Ideological enmity underpins China's strategic competition with the United States, Secretary of State Mike Pompeo said Wednesday.
“Today, we’re finally realizing the degree to which the Chinese Communist Party is truly hostile to the United States and our values, and its worse deeds and words and how they impact us,” Pompeo said while being honored at the Hudson Institute’s Herman Kahn Award Gala.
American officials and lawmakers in both parties have agreed in recent years that China is a strategic rival, but Pompeo highlighted specifics.
“What Pompeo laid out finally, finally, is essentially an explanation of why the National Security Strategy says what it does,” the Hudson Institute’s Rob Spalding, a retired Air Force general and China expert, told the Washington Examiner. "Somebody needed to say to the American people and to, quite frankly, our allies and partners, why we're doing what we're doing.”
State Department officials see the repression in Xinjiang province — where China has put at least one million Uighur Muslims into detention camps and is “torturing them, abusing them," — as a sign of a broader systemic conflict. “That does not comport with what we believe, in that human rights are individual,” David Stilwell , the State Department’s lead official for East Asian and Pacific Affairs, said last month .
The repression and abuse allegations are false, Communist officials maintain. “Demonizing China and inciting confrontation with it have become ‘politically correct’ in some circles,” Cui Tiankai, the Chinese ambassador to the United States, said in a speech delivered the same evening as Pompeo’s gala remarks. “To decouple from China is to decouple from opportunities; it is to decouple from a hopeful and developing world. It would not serve the best interests of either the American or the Chinese people. As for the attempt to demonize China, it only reveals the darkness of the perpetrators themselves.”
Pompeo framed Chinese Communist influence as an attempt to give the world “an entirely different model of governance” from the one enjoyed in liberal democracies.

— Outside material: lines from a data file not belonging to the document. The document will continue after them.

First-principles data

Calculations on ordered Co$_2$Si$_{0.25}$Ge$_{0.75}$ in P$\bar{6}$m2 with WC yield a calculated band gap of 0.00 eV.
With r²SCAN, we obtain for TaWC2 in P3m1 (-2.4% uniaxial strain along [1-100]) a volume of 13.3 Å³ per atom.
With PBE, we obtain for hafnium chromium antimonide (HfCrSb$_2$) in P$\bar{3}$m1 (remark: not the ground state) a magnetic moment of 0.68 μB per atom.
With PBEsol, we obtain for Mn$_2$NCl in P3m1 a calculated band gap of 0.00 eV.
With PBEsol, we obtain for ordered InGa$_{0.5}$Al$_{0.5}$Se$_3$ in P$\bar{6}$m2 (under 1 GPa pressure) a change in volume of -1.469 %.
Calculations on ordered Mg$_{0.25}$Cd$_{0.25}$Hg$_{0.5}$Se in Pmm2 with HSE06@PBE yield a calculated smallest direct gap of 1.001 eV.
With SevenNet-l3i5+D3(BJ) (machine-learned potential), we obtain for ordered Mg$_{0.75}$Zn$_{0.25}$O in Pm$\bar{3}$m a volume of 9.5 Å³ per atom.
With SevenNet-l3i5 (machine-learned potential), we obtain for HfGeSi$_2$O$_8$ in Imm2 (under 5 GPa pressure) a volume of 9.4 Å³ per atom.
Calculations on AsBiO$_4$ in Cmcm with WC yield a hole mass (harmonic mean over directions) of 0.595 m_e.
With PBEsol, we obtain for a 2D sheet of CdSeMoO$_6$ (in-plane strain: +1%, biaxial) an ionization energy of 8.45 eV.
Calculations on CrFeZnIn in P4mm with SevenNet-0 (machine-learned potential) yield a formation energy of 0.21 eV per atom.
Calculations on wurtzite magnesium telluride in P6$_3$mc (biaxially strained by -1% in the (0001) plane) with PBE (remark: without LO-TO splitting) yield a highest zone-center phonon of 259 cm⁻¹.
First-principles data

## Sr4Te3 (space group R-3m), at 0.5 GPa
DFT-r2SCAN results
length of lattice vector a: 4.645 angstrom
lattice parameter c: 45.79 angstrom
D_calc: 4.270 g cm⁻³
mean distance to the closest neighbouring atom: 3.316 angstrom
shortest Te–neighbor distance in the first coordination shell: 3.311 angstrom
longest Te bond length in the first coordination shell: 3.328 angstrom

## chalcopyrite copper aluminum sulfide (space group I4̄2d)
DFT-HSE06 results
length of lattice vector a: 5.341 angstrom
lattice parameter c: 10.48 angstrom
D_calc: 3.438 g cm⁻³
mean distance to the closest neighbouring atom: 2.280 angstrom
shortest Al–neighbor distance in the first coordination shell: 2.262 angstrom
longest Al bond length in the first coordination shell: 2.262 angstrom
expt.: a = 5.32, c = 10.43 Å (chalcopyrite, 298 K), density = 3.47 g/cm³ (chalcopyrite)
CsRhF₆ (R3̄)
functional: r2SCAN meta-GGA
formation energy from the elements: -2.1 eV per atom

Y₂ScHf₃N₆ (C2/m)
functional: r2SCAN meta-GGA
formation energy from the elements: -2.0 eV per atom

WFe₅ (P4/mmm)
functional: r2SCAN meta-GGA
formation energy from the elements: 0.1 eV per atom

Cs₂KPmCl₆ (P2₁/c)
functional: r2SCAN+rVV10
formation energy from the elements: -2.5 eV per atom

Sc₃Zn₂Sn (Cmmm)
functional: r2SCAN meta-GGA
formation energy from the elements: -0.5 eV per atom

Na₂CaHgSb₂ (Pmc2₁)
functional: r2SCAN+rVV10
formation energy from the elements: -0.7 eV per atom

Ca2PbSnTe4 (P4/mmm)
functional: r2SCAN+rVV10
formation energy from the elements: -1.1 eV per atom

BaCoF₅ (P2₁2₁2₁)
functional: r2SCAN+U
formation energy from the elements: -3.1 eV per atom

Simulation summary

crystal & case & functional & remark & molecular E$_{ads}$, negative for exothermic adsorption [eV] \\
\hline
bare (110) face of molybdenum & methanethiol adsorbed, surface cell area 1.12 nm² & RPBE//r2SCAN+rVV10 & not checked against measurements & -0.87 \\
non-crystalline TiO$_2$ with 4.1 surface OH groups per square nanometer & MoO2Cl2 adsorbed on a full inhibitor layer of butanethiol (bound by BuSH + OH* → C4H9S* + H2O; 2.7 per nm²), surface cell area 1.46 nm² & rev-vdW-DF2//r2SCAN+rVV10 & not checked against measurements; one patch of a glass that a learned potential made & -1.12 \\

First-principles data

Formula & Symmetry & Case & Method & Remark & Result \\
\hline
Al$_4$GaFe$_7$(10-10) slab & P-3m1 & 3.5 Å film & r2SCAN & - & density of states within about 0.2 eV of the Fermi energy 0.561 states/eV per atom; degree of spin polarisation around E$_F$ -27.79 %; highest spin moment of any atom 2.816 Bohr magnetons \\
IrK$_2$Br$_6$ & Fm-3m & - & HISS+SOC & - & density of states within about 0.2 eV of the Fermi energy 0.496 states/eV per atom \\
Zn$_2$AgSc & F-43m & - & PBEsol & - & density of states within about 0.2 eV of the Fermi energy 0.409 states/eV per atom; mean magnitude of the group velocity on the Fermi surface 5.880 10⁵ m/s; shear modulus (VRH average) 28.78 GPa; Young's modulus (Voigt–Reuss–Hill average) 78.65 GPa; C$_{11}$ 113.4 GPa; C$_{12}$ 90.37 GPa \\
CuNiSr$_2$(11-20) slab & R3m & 8.3 Å film & r2SCAN+rVV10 & - & density of states within about 0.2 eV of the Fermi energy 0.687 states/eV per atom \\
Al$_2$Ti & Pmmn & - & PBEsol & - & density of states within about 0.2 eV of the Fermi energy 0.718 states/eV per atom \\
SnLa$_4$Se$_3$(100) slab & I4/mmm & 15.4 Å film & vdW-DF-C09 & - & density of states within about 0.2 eV of the Fermi energy 0.478 states/eV per atom \\
WCrN$_2$(11-20) slab & R3m & 4.3 Å film & vdW-DF-cx & not the ground state & density of states within about 0.2 eV of the Fermi energy 0.796 states/eV per atom; degree of spin polarisation around E$_F$ -8.47 %; highest spin moment of any atom 3.104 Bohr magnetons \\
Cr$_3$CN & Cmcm & - & v2-sregTM & - & density of states within about 0.2 eV of the Fermi energy 0.942 states/eV per atom \\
DFT results

* Al3AsSb2 (P3m1): MACE-MPA-0 (machine-learned potential) minimum optical phonon frequency ω_min at the Γ point (imaginary modes negative) 49.92 cm^-1
* ordered Ga0.6Al0.4As0.8Sb0.2 (R3m): GGA-PBE minimum optical phonon frequency ω_min at the Γ point (imaginary modes negative) 39.30 cm^-1
* L12 LuAl3 (Pm-3m), +1% (001) biaxial strain: GGA-PBEsol minimum optical phonon frequency ω_min at the Γ point (imaginary modes negative) 176.7 cm^-1
* CdCuW2O8 (P2): PET-OMAD-S (machine-learned potential) minimum optical phonon frequency ω_min at the Γ point (imaginary modes negative) 69.83 cm^-1
* InSn2NbO6 (P4/mmm): GGA-PBEsol minimum optical phonon frequency ω_min at the Γ point (imaginary modes negative) -242.7 cm^-1
* delta-TiN, +1.5% axial strain in the [110] direction: MEAM (force field) minimum optical phonon frequency ω_min at the Γ point (imaginary modes negative) 454.7 cm^-1
* MgFe6Ga6 (P6/mmm): MACE-MPA-0 (machine-learned potential) minimum optical phonon frequency ω_min at the Γ point (imaginary modes negative) 74.36 cm^-1
* wurtzite Si0.5Ge0.5 (P63mc), +1.2% axial strain in the [11-20] direction: PET-OMAD-S (machine-learned potential) minimum optical phonon frequency ω_min at the Γ point (imaginary modes negative) 68.36 cm^-1
* Sc4AgPb (P-6m2): SevenNet-0 (machine-learned potential) minimum optical phonon frequency ω_min at the Γ point (imaginary modes negative) 34.79 cm^-1
* CaZrTa2O8 (C2): MACE-MPA-0 (machine-learned potential) minimum optical phonon frequency ω_min at the Γ point (imaginary modes negative) 96.12 cm^-1
* PbAl2ZrO6 (P4/mmm): GGA-PBEsol minimum optical phonon frequency ω_min at the Γ point (imaginary modes negative) -249.2 cm^-1
* ordered W0.5Mo0.5SSe (P3m1), -2.4% (0001) biaxial strain: PBE+D3(BJ) minimum optical phonon frequency ω_min at the Γ point (imaginary modes negative) 31.52 cm^-1, mean high-frequency relative permittivity 12.98, n_∞ (orientational average) 3.603
* ordered Ge0.25Si0.75 (R3m), +2% (0001) biaxial strain: DFT-LDA minimum optical phonon frequency ω_min at the Γ point (imaginary modes negative) 94.80 cm^-1
* α-LiAlO2 (R-3m): GGA-PBEsol minimum optical phonon frequency ω_min at the Γ point (imaginary modes negative) 256.2 cm^-1, mean high-frequency relative permittivity 3.113, n_∞ (orientational average) 1.764, n_e − n_o -0.053 [expt.: LiAlO2 (phase not stated): refractive index 1.606 (at 589 nm, along c)]
* ordered MgCuSi0.5Ge0.5O4 (Imm2): MACE-MPA-0 (machine-learned potential) minimum optical phonon frequency ω_min at the Γ point (imaginary modes negative) 96.55 cm^-1
* BaSr2Sb2 (Cmc21): PET-OMat-S (machine-learned potential) minimum optical phonon frequency ω_min at the Γ point (imaginary modes negative) 38.67 cm^-1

“It’s one in which a Leninist Party rules and everyone must think and act according to the will of the Communist elites,” Pompeo said in his speech. "That’s not a future that I want, I think it’s not a future that anyone in this room wants, it’s not a future that other democracies want, and it’s not a future that the people of China – the freedom-loving people of China everywhere don’t want this model.”